Commentary: CMHC hike a much-needed first step in moderating price growth
While real estate professionals have expressed worry that the CMHC’s mortgage insurance premium hike will make purchasing more difficult for hopeful home owners, a long-time industry analyst stated that the decision is an important first step towards ensuring better affordability.
Last week, the CMHC increased the premiums on the mortgage default insurance that home buyers have to service if they put in less than 20 per cent for down payment.
In a recent column for The Globe and Mail, markets observer Rob Carrick described the housing industry’s response to the move as an attempt to score brownie points with the first-time buyer demographic.

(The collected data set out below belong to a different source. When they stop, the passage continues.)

Simulation summary

r2SCAN+rVV10 shifted to the HSE06 gap run on triclinic C₁₆H₁₁F₃N₂O₃ [P-1] finished: refractive index at 589 nm in a direction 49° from the a axis = 1.61, principal refractive index at 589 nm (36° from b) = 2.00, refractive index (589 nm, 21° from c) = 2.07
r²SCAN run on BaMgSi [Pnma] finished: average electron effective mass = 0.61 m_0
r²SCAN run on trigonal LuSnSbO₆ [P312] finished: electron density-of-states effective mass = 0.35 m_0, conduction-band effective DOS at 300 K = 5.2e+18 per cm³, CB1–CB2 separation = 3.26 eV, effective mass of a hole (m*_h) = 5.0 m_0, hole DOS effective mass = 18 m_0, effective valence band density of states (300 K) = 1.9e+21 per cm³
r²SCAN run on tetragonal TiV₂Ni [P4mm] finished: lightness (L*) = 80, CIE a* = 2, CIELAB b* = 3, CIELAB chroma C* = 4
HSE06 run on FrBH4 [F-43m] finished: calculated bandgap = 6.8 eV
r2SCAN shifted to the HSE06 gap run on monoclinic K₂PuO₂F₄ [C2/m] finished: direct absorption onset at α = 1 μm⁻¹ = 4.02 eV, calculated absorption edge offset above E_g = 0.08 eV, direct absorption onset at α = 10 μm⁻¹ = 6.19 eV, optical absorption coefficient for vertical transitions at a wavelength of 589 nm = 0.00 per μm, η_max of an ideal 0.5 μm thick solar cell (direct transitions only) = 0.0 %
r2SCAN+rVV10 run on AgCd2GaSe4 [Cm] finished: ∂E_g/∂p = 29.7 meV/GPa, calculated change in band gap per unit volumetric strain = -1.51 eV, calculated direct band gap deformation potential ∂E_g,dir/∂ln V = -1.51 eV, bulk modulus B = 50.9 GPa
r2SCAN+rVV10 run on cubic CdSnBi₂ [Fm-3m] finished: unscreened Drude plasma frequency ħω_p = 8.01 eV, lowest volume plasmon energy E_p = 11.56 eV, plasmonic quality factor −ε_1/ε_2 at 633 nm = 0.18, solar absorptance of an opaque sample = 22 %, daylight transmission at 10 nm thickness = 8 %, average imaginary part of the interband relative permittivity (800–2500 nm) = 47
r2SCAN with spin–orbit coupling run on tetragonal CaLaAlO₄ [I4mm] finished: SOC-induced valence-band spin splitting = 0.00 meV, conduction-band spin splitting Δ_c = 0.00 meV
r²SCAN run on orthorhombic YNi₅Ge₃ [Pnma] finished: atomic volume = 14 Å³/atom
r²SCAN run on tetragonal Tb₄Co₃Ga₁₆ [P4/mmm] finished: mean Bader basin volume V_Bader of Tb = 16.5 Å^3, mean Bader basin volume V_Bader of Co = 14.3 Å^3, mean Bader basin volume V_Bader of Ga = 17.8 Å^3
r²SCAN run on tetragonal BaY₄Al₅ [P4/mmm] finished: E_f = -0.4 eV per atom
r2SCAN+rVV10 run on triclinic C₃₂H₃₄N₄O₆ [P-1] finished: electron density-of-states effective mass = 4.1 m_0, conduction-band effective DOS at 300 K = 2.1e+20 per cm³, CB1–CB2 separation = 1.21 eV, effective mass of a hole (m*_h) = 23 m_0, hole DOS effective mass = 12 m_0, effective valence band density of states (300 K) = 1e+21 per cm³
r2SCAN+U+rVV10 run on monoclinic Pu₂VCl₈ [C2/m] finished: magnitude of the Pu spin magnetic moment with spin-orbit coupling = 4.52 Bohr magnetons, magnitude of the V spin magnetic moment with spin-orbit coupling = 2.49 Bohr magnetons, net spin moment μ_S from a spin-orbit calculation = 12.68 μB per formula unit
r2SCAN shifted to the HSE06 gap run on monoclinic KBC₃F₅ [P2₁/c] finished: refractive index in the long-wavelength limit = 1.56, high-frequency dielectric constant ε_∞ = 2.43, RI at 589 nm = 1.58, optical anisotropy Δn in the long-wavelength limit = 0.203, optical birefringence at 589 nm = 0.226, Abbe number (ν_d) = 32
r2SCAN+rVV10 run on YZnInTe3 [Pnma] finished: distance between the nearest zinc and tellurium atoms = 2.64 Å, distance between the nearest yttrium and tellurium atoms = 3.07 Å, distance between the nearest indium and tellurium atoms = 3.40 Å
r²SCAN run on tetragonal Ag₃NpF₈ [I4/mmm], 237Np Mössbauer spectroscopy finished: isomer shift at Np nuclei (NpAl₂ standard) = -14 mm/s
r2SCAN+U run on monoclinic SrTi₃(BO₃)₄ [C2] finished: E_f = -3.0 eV per atom
r²SCAN run on AgGaAl [P3m1] finished: E_f = 0.0 eV per atom
r²SCAN run on tetragonal Fe₂Co₂Ni₂GaAl [P-4m2] finished: resistivity–mean free path product along the worst axis = 11.3 ×10⁻¹⁶ Ω m², transport spin polarization P_t = 88 %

“Expect this increase to be added to the grievance list of people who work in the real estate-industrial complex – agents and mortgage brokers, plus others who make a living from home sales. They are working hard to portray first-time buyers as martyrs to government policies designed to cool down the housing market,” Carrick wrote.
Carrick argued that the government, and not the industry’s self-interest, is better situated to effectively deal with the long-running affordability crisis.
“The wrong approach is to offer cosmetic, politically expedient help to young buyers that fails to address the reality that it’s way more of a burden to own a house than it is to buy one.”
“[These] measures are not just necessary – they may also help to make houses more affordable by containing price increases or causing them to fall,” he added. “CMHC is increasing premiums to boost funds available in case there’s an economic shock of some sort and mortgage defaults soar. High house prices increase this risk because people must stretch their finances to get into the market and then afford the full array of costs as a homeowner.”
Carrick castigated provincial governments for engaging in misguided—and ultimately, harmful—policy responses.
“Ontario is offering a limited break on land-transfer tax, while the B.C. government is offering loans to first-time buyers to help them put together a down payment on homes costing up to $750,000,” Carrick explained.
“Measures like these incrementally support more home buying, which in turns pushes prices higher. Worse, we end up helping people get into the market while ignoring the much more important question of how they’ll be able to afford their mortgage over the long term.”